Preparation and performance of Sn-based composite solder joints by solid-liquid low-temperature solder bonding technology

Abstract

In the era of big data, the advantages of 3D packaging are becoming increasingly significant. In addition, the mismatch between the coefficient of thermal expansion (CTE) of the PCB and BGA components leads to dynamic warpage of the system, and the expansion and innovation of low-temperature soldering have been a new trend. We developed a fully mixed solder joint of a SAC305(Sn-3.0Ag-0.5Cu wt.%) solder ball and Sn–58Bi(wt.%) solder paste by solid-liquid low-temperature solder bonding technology. The mixing degree and diffusion process of the two were calculated and simulated by mathematical calculation and COMSOL Multiphysics.
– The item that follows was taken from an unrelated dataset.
Computed values

A nanosheet of PbSiN2 (space group P3m1) (3 monolayers) was studied in SCAN (remark: doubtful), where its vacuum work function equals 6.11 eV. Al3SbAs2 (space group P3m1) was studied in PET-MAD-S 1.6 (machine-learned potential), where its ΔH_f equals -0.46 eV/atom. Within HSE06, Sb substituting for S (SbS) in 2H-tungsten(IV) sulfide (space group P63/mmc) (1-in-16 doping, with +2.4% equibiaxial strain parallel to (0001)) is found to have a calculated max. energy gap near E_F of 0.799 eV and a calculated occupied-unoccupied gap of 0.000 eV. Experimentally, undoped WS2 (P63/mmc) has a band gap of 1.35 eV (indirect, bulk). Within PBE, the (11-20) surface of PdNiSi4 (space group R-3m) (7.9 Å film) is found to have a vacuum work function of 4.59 eV. Within PBEsol, metallic silver (space group Fm-3m) is found to have an atomic volume of 16.6 Å³/atom. Experiment gives it a volume of 17.06 Å³/atom (diffraction). A nanosheet of Ga2SeS (space group R3m) (2 monolayers) was studied in rev-vdW-DF2 (remark: doubtful), where its CBM depth below vacuum equals 4.12 eV. Within PBEsol, TaSi3C4 (space group P3m1) is found to have a lattice parameter a of 3.135 Å, a c of 10.60 Å, a ρ of 5.765 g/cm³, an average nearest-neighbor distance of 1.920 Å and a minimum nearest-neighbour distance of 1.895 Å. Within HSE06@PBE, the (010) surface of RbAuBr3 (space group C2/m) (7.5 Å film) is found to have a calculated E_g (direct) of 2.200 eV. Within LDA, ScInSiGeO7 (space group P1) (remark: doubtful) is found to have a harmonic average of the effective mass of holes over crystal directions of 2.086 m0. Within PBE+D3, the (100) surface of KAg2AsO4 (space group I-42m) (t_film = 14.7 Å) is found to have an E_vac − E_VBM of 5.24 eV. C substituting for N (CN) (next to 5 Mo and 1 W) in WMo3N4 (space group Fmm2) (1 out of 12) was studied in AM05, where its DOS near E_F (about ±0.4 eV) equals 0.500 states/eV per atom. Se substituting for I (SeI) (site 1 of 2) in 4H-cadmium diiodide (1 out of 16) was studied in PBE+D3(BJ), where its substitutional energy equals 1.94 eV.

The results show that a completely mixed solder joint can be obtained after reflow at 210 °C for 5 min. The average shear strength of the composite solder joints was 63.68 ± 1.12 MPa, which was about twice that of the single SAC305 and Sn58Bi solder joints, and the shear fracture was a composite mode of brittle and ductile fracture, which appeared in the IMC and the solder, respectively. After complete mixing, the solder wettability angle was less than 26.68°, with outstanding wetting properties. No phase transition occurred after aging, the distribution of each phase remained uniform, and no enrichment of the brittle phase was observed at the interface. The shear strength decreased slightly with aging time, and the reduction value was less than 10 MPa, which has good reliability.